When you contribute to your IRA, you’re adding money to your account that’s used to purchase investments like stocks, mutual funds, and bonds. The accountholder can withdraw money from their IRA when they reach retirement age or earlier, but with a penalty.
The primary advantage of an IRA is that contributions are tax-deductible up to certain limits. When you contribute to your IRA, you reduce the amount of money you owe in taxes. Other benefits, that come with a Roth IRA, include tax-deferred investments. This means if the principal investment earns money, as long as it stays in the IRA, no taxes are due on those earnings.
Contributions for IRAs are in addition to what people can add to their 401(k) or any other employer-sponsored retirement program.
Tax Deadlines to Invest in an IRA
While an IRA is a great way to have an investment account, it entails certain tax deadlines and contribution limits. For a Roth IRA, the deadline to open an account is April 15. The deadline to contribute is also April 15, and no extensions are allowed.
For the 2018 tax year, if someone is under 50 and is contributing to an IRA, the maximum contribution they can make is $5,500. For people over 50, the maximum contribution is $6,500.
To take advantage of the tax-deductible elements of an IRA contribution, you must adhere to the deadlines and contribution limits. People who want to contribute to their IRAs before the April 15 deadline but don’t have the extra cash on-hand may consider other options.
One such option is using a personal loan. Is this strategy worthwhile for the tax deduction?
What Is a Personal Loan?
Personal loans are used to gain access to cash that has to be repaid over time. They are typically unsecured, meaning they don’t require collateral. When a lender is deciding whether or not to approve a personal loan application, they’ll primarily look at the credit score of the applicant.
Personal loans are also considered installment loans, meaning they have a fixed repayment term that usually ranges anywhere from two to seven years. The interest rate is typically fixed as well.
With personal loans, there is a sense of convenience. Borrower can apply for these loans online, most people who are approved received funding directly into their bank account within a few days, and the funds can be pretty much used for anything.
What Are the Pros of Using a Personal Loan to Contribute to an IRA?
The benefit of using a personal loan to contribute to an IRA is primarily that you can save on your tax bill. If you don’t have the cash to contribute by the deadline, with a personal loan you can provide funding fairly quickly and then you gain the tax deduction benefit.
Timeliness is important because you have a deadline each year in which you can contribute. If you don’t make the deadline, you can’t go back and contribute for that year. If you can max out your retirement plan, you’re getting the benefit of long-term, compound growth, paired with a taxable income that could be lower by thousands of dollars.
What Are the Cons of Using a Personal Loan Toward an IRA?
There are possible downsides of using a personal loan to contribute to an IRA. First, if you’re paying interest on money that you invest, you need to earn more to break even on your investment. An IRA is first and foremost an investment account. So, if you borrow money to fund this account and then your stocks lose money plus you’re paying interest, you may find yourself in a negative financial situation.
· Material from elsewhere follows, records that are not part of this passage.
an ML model of a learned potential predicts that amorphous Si59Mg19La16Al6 oxide has a dens. of 3.16 g/cm3. an ML model of a learned potential predicts that amorphous Sb11Ge5Se75S9 has a dens. of 4.24 g/cm3. an ML model of a learned potential gives glassy 60Al2O3–21.8Ta2O5–18.2SiO2 (mol%) a dens. of 4.30 g/cm3. an ML model of a learned potential gives amorphous Ge24Sb76 a dens. of 5.60 g/cm3. an ML model of a learned potential predicts that glassy P19Sb14Hg5Se42Te20 has a dens. of 4.83 g/cm3. an ML model of a learned potential predicts that glassy Ge15Sb13As72 has a dens. of 4.93 g/cm3. an ML model of a learned potential gives amorphous Si25S75 a dens. of 1.79 g/cm3. an ML model of a learned potential gives amorphous Y37Al33Sc30 oxide a dens. of 4.14 g/cm3. an ML model of a learned potential gives glassy 72.2SiO2–18.3La2O3–9.5TiO2 (mol%) a dens. of 3.69 g/cm3. an ML model of a learned potential predicts that glassy Ge49Si6Se45 has a dens. of 4.50 g/cm3. an ML model of a learned potential gives glassy 69.8SiO2–16.9MgO–5.8Ta2O5–7.4CaO (mol%) a dens. of 3.06 g/cm3. an ML model of a learned potential predicts that glassy 65.8SiO2–24.2Al2O3–10.1Y2O3 (mol%) has a dens. of 2.87 g/cm3.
ML estimates for known or invented materials:

Cu2ReCl6 [P-43m] / ML-r2SCAN+rVV10 / bulk elastic modulus: 26.3 GPa
AuSb2 on 6H-SiC(000-1) / ML-DFT-r2SCAN / interface energy per unit area: 1.66 J m-2
amorphous S57Al16Sc15La12 oxynitride with 21% N / ML-DFT-HSE06 (remark: a learned potential made the glass) / estimated Eg (with band tails): 4.42 eV
gallium niobate [I4_1md], absolute temperature 300 K / ML-DFT-r2SCAN / monoisotopic lattice thermal conductivity: 4.5 W/(m·K)
KAgCr2O7 [Pnma] / ML-DFT-r2SCAN / hole mass: 8.0 m0
CrVS3 [P21/m] / ML-DFT-HSE06 / estimated band-gap energy: 1.26 eV
Zn2SnHgS6 [Cc], sulfur-on-mercury antisite defect (SHg), at the defect's most favorable μ limit / ML-r2SCAN+rVV10 with HSE06 band edges (remark: further charges may be stable) / midgap formation energy: 1.28 eV
MoIr3 contact to β-Ga2O3(010) / ML-DFT-r2SCAN / interface energy per unit area: 2.55 J m-2
Cd3Te2Se [Cc], vanadium at the cadmium position, at the defect's most favorable μ limit / ML-r2SCAN+rVV10 with HSE06 band edges (remark: further charges may be stable) / midgap formation energy: 1.15 eV
CsNa2YF6 [R3] / ML-r2SCAN+rVV10 / ΔEf: -3.59 eV per atom
ZnGaSi [F-43m] / ML-DFT-r2SCAN / plasma frequency: 9.03 eV
GaAs/Al0.0625Ga0.9375As0.625P0.375 heterojunction, pseudomorphic on In0.125Al0.875As(001) / ML-HSE06 + spin-orbit coupling (remark: this method failed a lab check) / valence band step from the second layer to the first layer: 0.11 eV
NdYGa2O6 [Pmc2_1], absolute temperature 300 K / ML-DFT-r2SCAN / monoisotopic lattice thermal conductivity: 5.9 W/(m·K)
Ru3SeS5 [P2_12_12_1] / ML-DFT-HSE06 / estimated band-gap energy: 1.48 eV
Sr15In3Co4SnAu6 [P3m1] / ML-DFT-r2SCAN / ΔEf: -0.41 eV per atom
Hf2Mn [I4/mcm] / ML-r2SCAN+rVV10 / ΔEf: 0.01 eV per atom
Pt(100) (Fm-3m) on an YScO3(100) (Pnma) substrate / ML-r2SCAN+rVV10 with HSE06 band edges (remark: this method failed a lab check) / φBn: 3.40 eV
K3Sr(BO3)2 [P3m1] / ML-DFT-HSE06 / estimated band-gap energy: 0.00 eV
Na2CdGe2Se6 [Cc], indium at the cadmium position (InCd), at the defect's most favorable μ limit / ML-r2SCAN+rVV10 with HSE06 band edges (remark: further charges may be stable) / midgap formation energy: 0.27 eV
Nb3Au(111) (Pm-3n) on a GeO2(10-11) (P3_121) substrate / ML-r2SCAN+rVV10 with HSE06 band edges (remark: this method failed a lab check) / φBn: 0.39 eV
crystalline AgTa on amorphous ZrO2 / ML-DFT-r2SCAN (remark: a learned potential made the glass) / work of separation W_sep without relaxation: 2.50 J m-2
crystalline Al3TiTa4–amorphous ZrO2 interface / ML-DFT-r2SCAN (remark: a learned potential made the glass; this method failed a lab check) / WF_eff: 3.75 eV
GaP0.0625As0.9375/Ga0.5625Al0.4375As heterojunction, pseudomorphic on Si(001) / ML-HSE06 + spin-orbit coupling (remark: this method failed a lab check) / conduction band step from the first layer to the second layer: 0.08 eV
P63/mmc Hf(10-11) on Pnma BeAl2O4(101), fit 2 / ML-r2SCAN+rVV10 (remark: this method failed a lab check) / work of separation: 2.52 J m-2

Also, how likely are you going to be able to pay the loan back? Interest rates on personal loans add to their costs and you need to consider your ability to pay back any loan before you apply. If you don’t have the cash-on-hand to contribute to your IRA, you may be already struggling financially. Would you create an unnecessary burden on yourself by taking out a loan you must pay back?
There is an inherent sense of risk with investing in any situation. When using personal loan funding to invest, even toward a tax-saving IRA, that risk is amplified and should be taken seriously.